The type components are not public to allow for use of the same user code when using other modules such as M_ucs4(3) which ultimately will provide the same user interface but internally using ISO_10646 internal encoding instead of an array of integers containing codepoints (which is what M_unicode(3) uses). This has the drawback of not permitting easy use of array syntax directly on the codepoint array. Perhaps this decision will change but in the meantime several methods such as REPLACE(3) and CHARACTER(3) and SUB(3) provide similar functionality.

SYNOPSIS

public methods:

    TOKENS

split subroutine parses string using specified delimiter characters into tokens
tokenize
  Parse a string into tokens.

    EDITING

replace
  function non-recursively globally replaces old substring with new substring
transliterate
  replace characters from old set with new set

    CASE

upper function converts string to uppercase
lower function converts string to miniscule

    STRING LENGTH

len return the length of a string in glyphs
len_trim
  find location of last non-whitespace glyph

    PADDING

pad pad string to at least specified length with pattern string
repeat Repeated string concatenation

    WHITE SPACE

trim Remove trailing blank characters of a string
expandtabs
  expand tab characters
adjustl
  Left adjust a string
adjustr
  Right adjust a string

    ENCODING

character(STRING,start,end,inc)
  converts a string to type CHARACTER.
escape expand C-like escape strings
add_backslash
  replace other than printable ASCII-7 characters with C-like escape strings
codepoints_to_utf8(codepoints,utf8,nerr)
  subroutine to convert codepoints to UTF-8 bytes
utf8_to_codepoints(utf8,codepoints,nerr)
  subroutine to convert UTF-8 bytes to codepoints
STRING%character(start,end,inc)
  OOP syntax for converting a string to type CHARACTER.
STRING%byte(start,end,inc)
  Convert to an array of CHARACTER(len=1) bytes.
STRING%codepoint(start,end,inc)
  converts a string to an INTEGER array of Unicode codepoints
char converts an integer codepoint into a string
ichar converts a type(unicode_type) glyph into an integer codepoint

    NUMERIC STRINGS

fmt convert intrinsic numeric value to string using optional format

    CHARACTER TESTS

glob compares given string for match to pattern which may contain wildcard characters

! the following are based on Unicode codepoint, not dictionary order

lgt Lexical greater than
lge Lexical greater than or equal
leq Lexical equal
lne Lexical not equal
lle Lexical less than or equal
llt Lexical less than

    QUERY

isascii
  checks whether string is composed of all character values that fit into the ASCII-7 character set.
isblank
  returns .true. if string is composed of all blanks (spaces or from the set of Unicode blanks or a horizontal tab).
isspace
  returns .true. if string is composed of all spaces (ASCII-7 spaces or from the set of Unicode blanks).

    IO

readline
  read a text line from a file
slurp read formatted UTF-8 encoded file into TYPE(UNICODE_TYPE) array

    LOCATION

index glyph position of a substring within a string
scan Scan a string for the presence of a set of characters
verify Scan a string for the absence of a set of characters

    CONCATENATION

join join elements of an array into a single string operator(.cat.),
operator(//)
  concatenate strings and/or convert intrinsics to strings and concatenate

    SYSTEM

get_env
  Get environment variable
get_arg
  Get command line argument

    SORT

sort Sort by Unicode codepoint value (not dictionary order)

    BASE CONVERSION

    QUOTES

    NONALPHA

    OOPS INTERFACE

An OOP (Object-Oriented Programming) interface to the M_unicode(3fm) module provides an alternative interface to all the same procedures except for SORT(3f) and CHAR(3f).

SEE ALSO

All the procedure descriptions are conglomerated into the single file "manual.txt" for simple access not requiring access to man-pages or browsers.

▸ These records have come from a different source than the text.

Computed values

* a Si dangling bond (backed by three Si) near the interface of Al2O3 on Si(001), 0.9 Å into the Si from interface 1, the upper (001) face of Si against Al2O3, total charge 0, reaction: Si-H + H′2 → Si-H′ + HH′: HSE (remark: one path at one site in one model; more than one step, with one saddle converged; this method missed its lab check) transition-state energy relative to the isolated neutral passivated site and gas-phase H2 2.03 eV
* trivalent Si center back-bonded to two Si atoms and one O atom near the interface of Si(001)/SiO2/HfO2, 0.6 Å into the Si from interface 1, the upper (001) face of Si against SiO2, total charge 0, reaction: Si-H + H′2 → Si-H′ + HH′: r²SCAN (remark: one path at one site in one model; more than one step, with one saddle converged; the same calculation in HSE06 missed its lab check) transition-state energy relative to the isolated neutral passivated site and gas-phase H2 2.35 eV
* threefold-coordinated Ga atom with one dangling bond and three N neighbours, near the interface between SiO2 and the polar faces of GaN, 0.7 Å into the GaN from interface 1, the Ga face, (0001), of GaN against SiO2, total charge 0, reaction: Ga-H + H′2 → Ga-H′ + HH′: r²SCAN (remark: one path at one site in one model; an end point may not be fully relaxed; more than one step, with one saddle converged; not checked against measurements) transition-state energy relative to the isolated neutral passivated site and gas-phase H2 1.18 eV
* an N dangling bond (backed by three Ga) near the interface of Si3N4 on the polar faces of Al0.25Ga0.75N, 0.9 Å into the Al0.25Ga0.75N from interface 2, the N face, (000-1), of Al0.25Ga0.75N against Si3N4, total charge 0, reaction: N-H + H′2 → N-H′ + HH′: RPBE (remark: one path at one site in one model; an end point may not be fully relaxed; more than one step, with one saddle converged; not checked against measurements) transition-state energy relative to the isolated neutral passivated site and gas-phase H2 2.04 eV
* dangling bond on a Ga atom back-bonded to two As and one O, near the interface between Al2O3 and In0.5Ga0.5As(001) terminated by cations, 0.5 Å into the In0.5Ga0.5As from interface 2, the lower cation-terminated (001) face of In0.5Ga0.5As against Al2O3, total charge 0, reaction: Ga-H + H′2 → Ga-H′ + HH′: r²SCAN (remark: one path at one site in one model; not checked against measurements) transition-state energy relative to the isolated neutral passivated site and gas-phase H2 0.90 eV, energy of the reaction end point, taking the isolated charge-neutral passivated site plus H2(g) as zero 0.18 eV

DFT results

Ag2MgSiSeS3 in Cm / DFT-r2SCAN / formation energy: -0.7 eV/atom
Ca3Ge2MgO8 in #14 / DFT-r2SCAN / formation energy: -2.7 eV/atom
Mg2O24S6SnZr in #146 / r2SCANh / formation energy: -1.9 eV/atom
FeO6SrTe in #5 / r2SCAN+rVV10 / formation energy: -1.9 eV/atom
Al4C4Zr in #164 / DFT-PBEsol / formation energy: -0.3 eV/atom
Bi2CuFeO6 in #14 / r2SCAN+U / formation energy: -1.3 eV/atom
GeMg4Si in #166 / DFT-r2SCAN / formation energy: -0.3 eV/atom
CuInSTe in #24 / DFT-r2SCAN / formation energy: -0.5 eV/atom
IrMg8Pd40Sb7 in #139 / DFT-r2SCAN / formation energy: -0.4 eV/atom
gamma-BrCu in #216 / DFT-HSE06 / formation energy: -0.5 eV/atom; vs lab value: formation enthalpy = -25.1 kcal/mol (sphalerite, 298 K)
Ag16Ga15S8ScSe24 in #1 / DFT-HSE06 / formation energy: -0.6 eV/atom
LaAuO2 in R-3m / DFT-r2SCAN / formation energy: -2.4 eV/atom
chalcopyrite LiInS2 in I-42d / DFT-r2SCAN / formation energy: -1.1 eV/atom
Ba2MgGe2O7 in P-421m / r2SCAN+rVV10 / formation energy: -2.6 eV/atom
AgAl2LiSe4 in #82 / DFT-r2SCAN / formation energy: -1.0 eV/atom
NaZr2S4 in R-3m / DFT-r2SCAN / formation energy: -1.8 eV/atom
First-principles data

Formula  Symmetry  Case  Method  Remark  Result
Zr3Nb2C5  I4/mmm  on the lattice of Ta3Nb2C5  PBE  -  average distance from each atom to its closest neighbor 2.214 Å; average distance from the Zr site to its 6 nearest neighbors 2.247 Å
Ni2CuSn  R3m  +2% biaxial strain in the (0001) plane, other dimensions held  PBEsol  -  average distance from each atom to its closest neighbor 2.563 Å; distance from nickel to the closest atom in its first coordination shell 2.546 Å; largest Ni–ligand distance in the first coordination shell 2.981 Å
HgO  P3$_{2}$21  -  PBE+D3(BJ)  doubtful  average distance from each atom to its closest neighbor 2.072 Å; minimum distance from Hg to any other atom 2.072 Å
Cs2CdSnBr5Cl  Amm2  on the lattice of Cs2PbSnBr5Cl  PBEsol  -  average distance from each atom to its closest neighbor 3.036 Å; average distance from the Cd site to its 6 nearest neighbors 2.832 Å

Calculated properties

## SO$_{2}$ adsorbed on α-cristobalite SiO$_{2}$(101) with 2.4 × 10¹⁴ OSiMe3 and 2.4 × 10¹⁴ OH per cm², coverage 0.61 per nm², reacted: CH3SO2 (with CH3 from the surface, on Si)
ωB97M-V//r²SCAN+rVV10 results
remark: not checked against measurements; one of several forms of this termination; other products may be lower
reactive adsorption energy from the gas (negative if exothermic): -1.29 eV

## SiF$_{2}$ on OH/H-terminated Si(100)-(2×1), one of each per dimer, with the OH groups all on one side of the dimer row, coverage 0.85 per nm², reacted: SiOHF2 (with OH from the surface, on Si)
r²SCAN+rVV10 results
remark: not checked against measurements; other products may be lower
reactive adsorption energy from the gas (negative if exothermic): -2.67 eV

Computed values

LiCo2Ge4 (R-3m, #166) by r2SCAN => enthalpy of formation -0.05 eV/atom
CaCo2B2 (P6_222, #180) by r2SCAN => enthalpy of formation -0.29 eV/atom
Rb2MgPdF6 (I4/mmm, #139) by r2SCAN+rVV10 => enthalpy of formation -2.82 eV/atom
Ag2TeSe2S (P21/c) by HSEsol => enthalpy of formation -0.06 eV/atom
Ru3Pd (P6_3/mmc, #194) by r2SCAN => enthalpy of formation 0.07 eV/atom
Ce2TcSi3 (P6/mmm, #191) by PBE => enthalpy of formation -0.64 eV/atom
VPO4·H2O (C2/c) by r2SCAN+U+rVV10 => enthalpy of formation -2.10 eV/atom
LuHSe (P6_3/mmc, #194) by HSEsol => enthalpy of formation -1.55 eV/atom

Simulation summary

ordered PbS0.2Se0.2Te0.6 in R3m was studied in r2SCAN, where its enthalpy of formation equals -0.38 eV/atom. C10H12N2O4 in P-1 was studied in r2SCAN+D3(BJ), where its enthalpy of formation equals -0.42 eV/atom.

Simulation summary

Sr2CoTaO6 (Fm-3m, no. 225) | r²SCAN+U | volume 11.7 Å³ per atom
LiMnPdF6 (P42nm, no. 102) | r²SCAN | volume 12.1 Å³ per atom
monoclinic praseodymium orthoniobate | GGA-PBEsol | volume 13.4 Å³ per atom
NaMo2F6 (Cmme, no. 67) | r²SCAN+U | volume 17.4 Å³ per atom
TlYI4 (C2/c) | r²SCAN | volume 46.6 Å³ per atom
LaLu2Pt2 (Pnma, no. 62) | GGA-PBEsol | volume 24.7 Å³ per atom
LiCdRe3N6 (R3, no. 146) | GGA-PBE | volume 11.3 Å³ per atom
Mn6WO12 (R-3, no. 148) | r²SCAN+U | volume 10.9 Å³ per atom
MgFeMo2O8 (P2, no. 3) | r²SCAN+U | volume 11.0 Å³ per atom
La2ThSnS3 (Cc) | r²SCAN+rVV10 | volume 25.3 Å³ per atom
Li5ReO6 (C2/m) | GGA-PBE | volume 8.9 Å³ per atom [measured: volume = 8.70 Å³/atom (diffraction)]
LiMnCl3 (C2/m, no. 12) | r²SCAN+U | volume 21.4 Å³ per atom
BiCdO3 (R3) | r²SCAN+D4 | volume 14.3 Å³ per atom
RbPt4Tl (Cmmm, no. 65) | r²SCAN | volume 22.5 Å³ per atom
Ba2Er2Se3S2 (Cmc21, no. 36) | GGA-PBE | volume 29.4 Å³ per atom
symclosene (C2/c, no. 15) | r²SCAN+D4 | volume 15.7 Å³ per atom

First-principles data

Calculations on NaCl-type CdS (biaxial ε∥ = +3.6%, (111) plane) with HSE06 yield a computed smallest direct gap of 2.079 eV, an energy relative to the unstrained cell of 20.24 meV/atom and a mean in-plane stress, positive in tension of 4.460 GPa. Experimentally, unstrained CdS (wurtzite, P63mc) has a band gap of 2.5 eV.
Calculations on monoclinic C2H2Cl4 (P21/c) (under 1 GPa pressure) with HSE06+D3(BJ) yield a computed smallest direct gap of 6.648 eV.
With HSE06, we obtain for rhombohedral AsI6InK2 (R3) a computed smallest direct gap of 0.993 eV and a hole mass (harmonic mean over directions) of 0.115 m_e.
Calculations on tetragonal LaOScSe2 (P4/nmm) with MGGAC yield a computed smallest direct gap of 0.512 eV.
With RS-DDH, we obtain for C20H12F2N4O4 (C2/c) a computed smallest direct gap of 3.678 eV.
Calculations on orthorhombic Cl6NS2Sb (Immm) with r2SCAN yield a computed smallest direct gap of 2.197 eV.
Calculations on K2NiF4-type Ca2GeO4 (under uniaxial strain of +0.5% in the [110] direction) with HSE06 yield a computed smallest direct gap of 5.607 eV, an energy relative to the unstrained cell of 0.161 meV/atom and a uniaxial stress, positive in tension of 1.107 GPa.
Calculations on orthorhombic BrClPb (Cmmm) with HSE06@PBE yield a computed smallest direct gap of 3.572 eV.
First-principles data

Formula & Space group & Functional & Result \\
\hline
Ni3Te2 & C2/m & r²SCAN+rVV10 & ρ × λ (worst axis) 17.9 ×10⁻¹⁶ Ω m² \\
HgNa$_{2}$S$_{2}$ & Pbca, no. 61 & r2SCAN & minimum Hg–S interatomic distance 2.33 Å; minimum Na–S interatomic distance 2.73 Å \\
Cl$_{3}$OTi & P2$_{1}$, no. 4 & r²SCAN+rVV10 shifted to the HSE06 gap & refractive index in the long-wavelength limit 1.91; high-frequency dielectric constant ε$_{∞}$ 3.66; n(589 nm) 1.98; double refraction at long wavelengths 0.183; birefringence at 589 nm 0.203; ν$_{d}$ 18 \\
KCd(CO3)F & P-6c2 & r2SCAN & average Bader volume of K 19.2 Å3; average Bader volume of Cd 14.7 Å3; average Bader volume of C 3.5 Å3; average Bader volume of O 14.9 Å3; average Bader volume of F 16.8 Å3 \\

First-principles data

With r²SCAN, we obtain for BaNb2O6 (C2/m) (-0.8% uniaxial strain along [001]) an energy relative to the unstrained cell of 0.417 meV/atom and a uniaxial stress, positive in tension of -1.077 GPa.

With evGW0@r2SCAN, we obtain for In2C3N6 (C2/m) (on the lattice of Y2C3N6) a theoretical smallest direct gap of 1.976 eV.

With optB88-vdW, we obtain for Ca3ZnO4 (Cmmm) (-0.8% uniaxial strain along [001]) an energy relative to the unstrained cell of 0.426 meV/atom and a uniaxial stress, positive in tension of -1.372 GPa.

Calculations on BaIn2P2 (R-3m) with TASK yield an electron effective mass of 0.13 m_e.

Calculations on AlB2 (P6/mmm) (+0.5% uniaxial strain along [0001]) with DFT-LDA yield a lowest optical phonon at the zone centre (negative if imaginary) of 297.7 cm⁻¹.

With GGA-PBEsol, we obtain for ordered RbLiMg0.5Zn0.5Se2 (C222) a theoretical smallest direct gap of 2.237 eV.

Calculations on Sc3Hf2AlRh6 (Immm) with r²SCAN yield a lowest optical phonon at the zone centre (negative if imaginary) of 87.36 cm⁻¹.

With PET-MAD-S 1.6 (machine-learned potential), we obtain for ordered Zn0.25Cd0.75Te0.75S0.25 (Cm) (remark: without LO-TO splitting) a highest zone-center phonon of 274 cm-1.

There are additional routines in other GPF modules for working with expressions (M_calculator), time strings (M_time), random strings (M_random, M_uuid), lists (M_list), and interfacing with the C regular expression library (M_regex).

EXAMPLES

Each of the procedures includes an example program in the example/ directory as well as a corresponding man(1) page for the procedure.

Sample program:

   program demo_M_unicode
   use,intrinsic :: iso_fortran_env, only : stdout=>output_unit
   use M_unicode,only : tokenize, replace, character, upper, lower, len
   use M_unicode,only : unicode_type, assignment(=), operator(//)
   use M_unicode,only : ut => unicode_type, ch => character
   use M_unicode,only : write(formatted)
   type(unicode_type)             :: string
   type(unicode_type)             :: numeric, uppercase, lowercase
   type(unicode_type),allocatable :: array(:)
   character(len=*),parameter     :: all=’(g0)’
   !character(len=*),parameter     :: uni=’(DT)’
   uppercase=’АБВГҐДЕЄЖЗИІЇЙКЛМНОПРСТУФХЦЧШЩЬЮЯ’
   lowercase=’абвгґдеєжзиіїйклмнопрстуфхцчшщьюя’
   numeric=’0123456789’
    !
    string=uppercase//numeric//lowercase
    !
    print all, ’Original string:’
    print all, ch(string)
    print all, ’length in bytes :’,len(string%character())
    print all, ’length in glyphs:’,len(string)
    print all
    !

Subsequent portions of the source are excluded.